ABOUT THIS TASK — Only lines containing the word "that" belong in the answer; copy each one from the records.
BEGIN DATA FOR THE TASK
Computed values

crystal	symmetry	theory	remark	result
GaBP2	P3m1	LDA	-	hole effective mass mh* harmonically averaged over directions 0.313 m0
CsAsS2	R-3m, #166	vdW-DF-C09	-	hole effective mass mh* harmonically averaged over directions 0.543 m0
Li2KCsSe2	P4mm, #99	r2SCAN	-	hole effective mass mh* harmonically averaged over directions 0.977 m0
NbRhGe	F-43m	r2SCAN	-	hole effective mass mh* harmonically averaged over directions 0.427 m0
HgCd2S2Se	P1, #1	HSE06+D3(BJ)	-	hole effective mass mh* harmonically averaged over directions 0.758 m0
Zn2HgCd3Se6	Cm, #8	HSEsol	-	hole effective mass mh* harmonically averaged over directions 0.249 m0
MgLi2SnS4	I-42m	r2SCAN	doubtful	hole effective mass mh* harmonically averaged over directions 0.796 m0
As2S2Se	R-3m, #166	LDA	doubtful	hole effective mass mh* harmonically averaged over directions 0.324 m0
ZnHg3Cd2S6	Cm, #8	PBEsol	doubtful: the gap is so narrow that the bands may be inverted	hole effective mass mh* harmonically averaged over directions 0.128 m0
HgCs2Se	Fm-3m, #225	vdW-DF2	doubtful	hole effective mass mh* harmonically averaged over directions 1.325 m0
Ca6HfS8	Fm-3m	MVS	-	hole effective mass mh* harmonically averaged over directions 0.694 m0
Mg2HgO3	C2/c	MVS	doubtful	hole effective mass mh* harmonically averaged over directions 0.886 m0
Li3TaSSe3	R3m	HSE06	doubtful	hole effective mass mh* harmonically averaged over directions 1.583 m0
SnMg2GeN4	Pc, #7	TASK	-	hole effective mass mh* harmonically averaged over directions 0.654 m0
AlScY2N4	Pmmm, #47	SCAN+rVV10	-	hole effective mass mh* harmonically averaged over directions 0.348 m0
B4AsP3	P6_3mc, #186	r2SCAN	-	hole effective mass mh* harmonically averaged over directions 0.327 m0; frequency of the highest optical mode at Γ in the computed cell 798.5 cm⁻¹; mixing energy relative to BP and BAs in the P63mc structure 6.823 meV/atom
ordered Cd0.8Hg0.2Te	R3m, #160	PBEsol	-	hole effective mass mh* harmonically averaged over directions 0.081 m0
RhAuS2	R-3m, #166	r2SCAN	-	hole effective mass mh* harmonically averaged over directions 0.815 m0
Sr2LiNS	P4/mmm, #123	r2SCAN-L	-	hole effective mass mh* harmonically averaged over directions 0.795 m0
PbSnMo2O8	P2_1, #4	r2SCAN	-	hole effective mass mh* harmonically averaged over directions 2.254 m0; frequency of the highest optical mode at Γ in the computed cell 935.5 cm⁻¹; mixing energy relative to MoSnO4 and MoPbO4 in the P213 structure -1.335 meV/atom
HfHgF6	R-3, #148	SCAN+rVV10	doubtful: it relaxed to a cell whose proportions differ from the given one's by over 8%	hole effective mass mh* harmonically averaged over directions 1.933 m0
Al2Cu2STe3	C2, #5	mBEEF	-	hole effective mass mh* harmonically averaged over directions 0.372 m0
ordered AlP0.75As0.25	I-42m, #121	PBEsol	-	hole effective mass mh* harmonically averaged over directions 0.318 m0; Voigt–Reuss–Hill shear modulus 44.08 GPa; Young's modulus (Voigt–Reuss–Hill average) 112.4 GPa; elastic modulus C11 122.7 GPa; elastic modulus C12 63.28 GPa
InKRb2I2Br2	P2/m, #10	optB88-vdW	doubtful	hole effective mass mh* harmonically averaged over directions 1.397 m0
END DATA FOR THE TASK
BEGIN DATA FOR THE TASK
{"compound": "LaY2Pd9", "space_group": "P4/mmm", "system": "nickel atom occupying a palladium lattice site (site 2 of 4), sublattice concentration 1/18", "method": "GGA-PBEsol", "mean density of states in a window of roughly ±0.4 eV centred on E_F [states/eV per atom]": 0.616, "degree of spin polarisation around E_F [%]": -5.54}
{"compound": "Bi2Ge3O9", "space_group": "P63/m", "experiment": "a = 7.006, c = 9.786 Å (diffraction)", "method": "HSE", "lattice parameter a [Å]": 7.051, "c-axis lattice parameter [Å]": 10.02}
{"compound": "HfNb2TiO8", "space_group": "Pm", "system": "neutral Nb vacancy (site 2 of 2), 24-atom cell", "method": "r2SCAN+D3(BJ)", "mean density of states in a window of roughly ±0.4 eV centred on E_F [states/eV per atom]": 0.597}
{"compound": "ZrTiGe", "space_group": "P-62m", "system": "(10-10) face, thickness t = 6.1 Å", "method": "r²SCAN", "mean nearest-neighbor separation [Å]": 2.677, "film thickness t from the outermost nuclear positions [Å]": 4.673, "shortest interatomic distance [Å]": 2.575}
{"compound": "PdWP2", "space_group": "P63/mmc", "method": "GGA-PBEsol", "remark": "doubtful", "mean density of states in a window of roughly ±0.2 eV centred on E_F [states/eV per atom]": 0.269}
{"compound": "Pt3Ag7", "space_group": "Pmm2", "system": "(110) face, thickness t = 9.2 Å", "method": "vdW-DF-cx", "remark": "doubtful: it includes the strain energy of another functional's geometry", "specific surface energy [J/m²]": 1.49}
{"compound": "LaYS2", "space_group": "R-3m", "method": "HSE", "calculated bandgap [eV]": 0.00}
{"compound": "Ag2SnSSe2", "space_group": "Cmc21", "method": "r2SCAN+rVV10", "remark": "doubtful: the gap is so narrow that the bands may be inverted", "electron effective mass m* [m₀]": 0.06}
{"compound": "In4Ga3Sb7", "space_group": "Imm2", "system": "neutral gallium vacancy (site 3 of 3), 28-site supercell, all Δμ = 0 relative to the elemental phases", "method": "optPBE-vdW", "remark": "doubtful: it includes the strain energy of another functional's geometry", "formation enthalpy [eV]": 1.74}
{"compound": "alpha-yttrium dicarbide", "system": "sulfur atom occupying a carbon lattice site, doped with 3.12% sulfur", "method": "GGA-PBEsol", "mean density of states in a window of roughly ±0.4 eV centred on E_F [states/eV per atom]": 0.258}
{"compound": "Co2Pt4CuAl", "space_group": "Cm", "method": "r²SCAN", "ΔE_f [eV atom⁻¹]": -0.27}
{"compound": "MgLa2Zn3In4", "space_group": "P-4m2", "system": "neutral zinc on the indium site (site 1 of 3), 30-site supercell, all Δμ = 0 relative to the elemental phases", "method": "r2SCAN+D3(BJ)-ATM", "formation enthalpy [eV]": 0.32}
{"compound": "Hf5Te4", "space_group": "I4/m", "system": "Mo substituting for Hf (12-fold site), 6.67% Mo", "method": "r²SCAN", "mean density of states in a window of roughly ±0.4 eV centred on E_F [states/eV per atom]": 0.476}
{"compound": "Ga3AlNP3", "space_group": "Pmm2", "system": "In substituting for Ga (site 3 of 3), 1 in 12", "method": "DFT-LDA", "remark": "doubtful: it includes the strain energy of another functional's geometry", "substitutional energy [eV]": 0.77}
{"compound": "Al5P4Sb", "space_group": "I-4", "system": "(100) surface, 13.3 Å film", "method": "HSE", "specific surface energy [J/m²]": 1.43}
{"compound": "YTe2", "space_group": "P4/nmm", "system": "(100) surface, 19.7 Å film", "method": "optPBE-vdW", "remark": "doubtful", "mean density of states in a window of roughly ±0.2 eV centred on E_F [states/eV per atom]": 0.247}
END DATA FOR THE TASK
BEGIN DATA FOR THE TASK
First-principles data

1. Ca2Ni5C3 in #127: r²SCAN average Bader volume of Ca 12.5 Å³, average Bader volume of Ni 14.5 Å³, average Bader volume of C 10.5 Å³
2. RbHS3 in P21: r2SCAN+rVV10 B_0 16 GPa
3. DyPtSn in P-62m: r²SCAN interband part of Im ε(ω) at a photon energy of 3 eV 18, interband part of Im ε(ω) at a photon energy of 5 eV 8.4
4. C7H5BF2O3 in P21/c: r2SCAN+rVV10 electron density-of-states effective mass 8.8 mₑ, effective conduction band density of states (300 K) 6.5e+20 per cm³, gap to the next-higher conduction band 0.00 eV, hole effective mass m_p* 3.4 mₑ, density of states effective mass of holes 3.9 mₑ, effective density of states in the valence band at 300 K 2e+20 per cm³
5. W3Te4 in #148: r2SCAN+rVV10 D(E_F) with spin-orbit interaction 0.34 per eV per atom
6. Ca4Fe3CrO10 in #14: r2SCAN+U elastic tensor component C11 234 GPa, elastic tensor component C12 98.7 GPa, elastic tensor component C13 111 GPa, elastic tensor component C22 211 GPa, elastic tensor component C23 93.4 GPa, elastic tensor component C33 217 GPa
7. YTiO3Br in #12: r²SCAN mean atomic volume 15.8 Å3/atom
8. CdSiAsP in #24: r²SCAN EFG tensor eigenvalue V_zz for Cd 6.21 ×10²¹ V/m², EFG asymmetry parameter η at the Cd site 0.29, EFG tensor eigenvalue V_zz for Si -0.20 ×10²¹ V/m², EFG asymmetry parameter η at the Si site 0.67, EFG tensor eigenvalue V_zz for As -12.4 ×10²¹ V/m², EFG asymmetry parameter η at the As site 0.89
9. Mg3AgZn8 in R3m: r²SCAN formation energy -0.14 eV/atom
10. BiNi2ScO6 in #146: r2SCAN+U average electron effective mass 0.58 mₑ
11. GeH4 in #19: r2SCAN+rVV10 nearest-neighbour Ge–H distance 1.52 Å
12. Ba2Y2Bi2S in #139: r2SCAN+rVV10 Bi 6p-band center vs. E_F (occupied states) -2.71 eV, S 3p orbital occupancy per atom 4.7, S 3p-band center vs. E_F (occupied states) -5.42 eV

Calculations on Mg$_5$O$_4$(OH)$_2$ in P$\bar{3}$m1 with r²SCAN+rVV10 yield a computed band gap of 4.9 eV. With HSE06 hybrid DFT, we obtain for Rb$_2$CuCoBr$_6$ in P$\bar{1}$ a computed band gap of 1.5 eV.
END DATA FOR THE TASK
COMPLETED TASK —
ZnHg3Cd2S6	Cm, #8	PBEsol	doubtful: the gap is so narrow that the bands may be inverted	hole effective mass mh* harmonically averaged over directions 0.128 m0
{"compound": "Ag2SnSSe2", "space_group": "Cmc21", "method": "r2SCAN+rVV10", "remark": "doubtful: the gap is so narrow that the bands may be inverted", "electron effective mass m* [m₀]": 0.06}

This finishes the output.